S- and p-wave structure of $S=-1$ meson-baryon scattering in the resonance region

TL;DR

This study analyzes s- and p-wave meson-baryon scattering with experimental data, revealing known and new resonant states, including a novel I(J^P)=1(1/2^+) resonance, using chiral unitary coupled-channel models.

Contribution

First to include differential cross section data in chiral models for S=-1 meson-baryon scattering, identifying a new resonance absent in prior quark and lattice models.

Findings

Confirmed known I(J^P)=0(1/2^-) s-wave states.

Identified a new I(J^P)=1(1/2^+) resonance.

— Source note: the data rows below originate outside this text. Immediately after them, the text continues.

| Formula | Symmetry | Case | Functional | Remark | Result |
|---|---|---|---|---|---|
| ZrRu2Ge | P4/mmm | - | GAM | without LO-TO splitting | highest zone-center phonon frequency 264 cm-1 |
| Zr4InN2S | P-6m2 | using the Zr4InC2S cell parameters | PBEsol | - | theoretical band gap 0.00 eV |
| SnPbZn2SeTe3 | Pm | - | r2SCAN+rVV10 | - | mean electron effective mass 0.24 m_e |
| Ag2Ga2TeSe3 | C2 | - | PET-OMAD-S+D3(BJ) (machine-learned potential) | - | formation energy -0.28 eV/atom |
| Ga3NSb2 | Cm | - | PBEsol | - | density 6.012 g/cm³; mean distance to the nearest neighbour 2.201 Å; mean distance from Sb to its 4 nearest neighbours 2.632 Å |
| Sr4Au4As3P | Imm2 | - | r2SCAN | - | volume 26.0 Å³/atom |
| BaCuGa | P4/nmm | - | vdW-DF-C09 | - | volume 25.0 Å³/atom |
| PtSeTe | P-3m1 | uniaxially strained by -2.25% along [1-100] | r2SCAN+D3(BJ) | - | lattice constant a 3.844 Å; lattice constant c 10.37 Å; density 9.909 g/cm³; mean distance to the nearest neighbour 2.594 Å; shortest distance from Te to its first shell of neighbours 2.652 Å; longest distance from Te to its first shell of neighbours 2.665 Å |
| NaGaH4 (sodium gallium hydride) | F-43m | - | GAM | - | theoretical band gap 4.41 eV |
| TaNbMoP3 | R3 | - | PBEsol | - | bulk modulus 216 GPa |
| Si4C3Ge | I-42m | P = 2.5 GPa | PET-OMAD-S (machine-learned potential) | - | volume 12.3 Å³/atom |
| Ti4ZnInN2 | P-6m2 | - | MACE-MPA-0 (machine-learned potential) | - | volume 14.0 Å³/atom |
| Cs3CuF6 | P-1 | P = 6 GPa | SevenNet-l3i5 (machine-learned potential) | doubtful | lowest optical phonon at the zone centre (negative if imaginary) 65.53 cm⁻¹ |
| Ba3As2 (barium arsenide) | P-3m1 | - | MACE-MPA-0 (machine-learned potential) | doubtful: it relaxed to a cell whose proportions differ from the given one's by over 8% | highest zone-centre vibration of the computed cell 125.2 cm⁻¹ |
| monoclinic WO3 | P21/c | -3% uniaxial strain along [100], other dimensions held | r2SCAN | - | lowest optical phonon at the zone centre (negative if imaginary) 38.01 cm⁻¹ |
| Ca4BiTe2Br | I4/mmm | - | PBEsol | - | theoretical band gap 0.94 eV |
| WTiZr2S8 | C2/m | - | r2SCAN+D3(BJ)-ATM | - | volume 20.8 Å³/atom |
| SnSi6C | P3m1 | at 5 GPa | LDA | - | density of states within about 0.2 eV of the Fermi level 0.191 states/eV per atom |
| Sb2SSeTe | P2_1/m | (010) plane strained biaxially by +3%, remaining dimensions unchanged | r2SCAN+D3(BJ) | without LO-TO splitting | highest zone-center phonon frequency 278 cm-1 |
| Ca4As2BrI | R-3m | using the Sr4As2BrI cell parameters | LAK | - | theoretical smallest direct gap 2.254 eV |
| CuVO3 | Cmcm | - | HSE06 | doubtful | theoretical smallest direct gap 1.324 eV |
| MgCd3Zn3S7 | R3m | - | PET-OMat-S (machine-learned potential) | without LO-TO splitting | highest zone-center phonon frequency 371 cm-1 |
| B2NP | P-4m2 | - | r2SCAN+D3(BJ) | - | formation energy -0.45 eV/atom |
| Hf2TaNbC4 | I4/mmm | - | TPSS | - | theoretical band gap 0.00 eV |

Supported the existence of an I=1 p-wave resonance.

Abstract

We perform a simultaneous analysis of s- and p-waves of the $S=-1$ meson-baryon scattering amplitude using all low-energy experimental data. For the first time, differential cross section data are included for chiral unitary coupled-channel models. From this model s- and p-wave amplitudes are extracted and we observe both well-known $I(J^P)=0(1/2^-)$ s-wave states as well as a new $I(J^P)=1(1/2^+)$ state absent in quark models and lattice QCD results. Multiple statistical and phenomenological tests suggest that, while the data clearly require an $I=1$ p-wave resonance, the new state just accounts for the absence of the decuplet $\Sigma(1385)3/2^+$ in the model.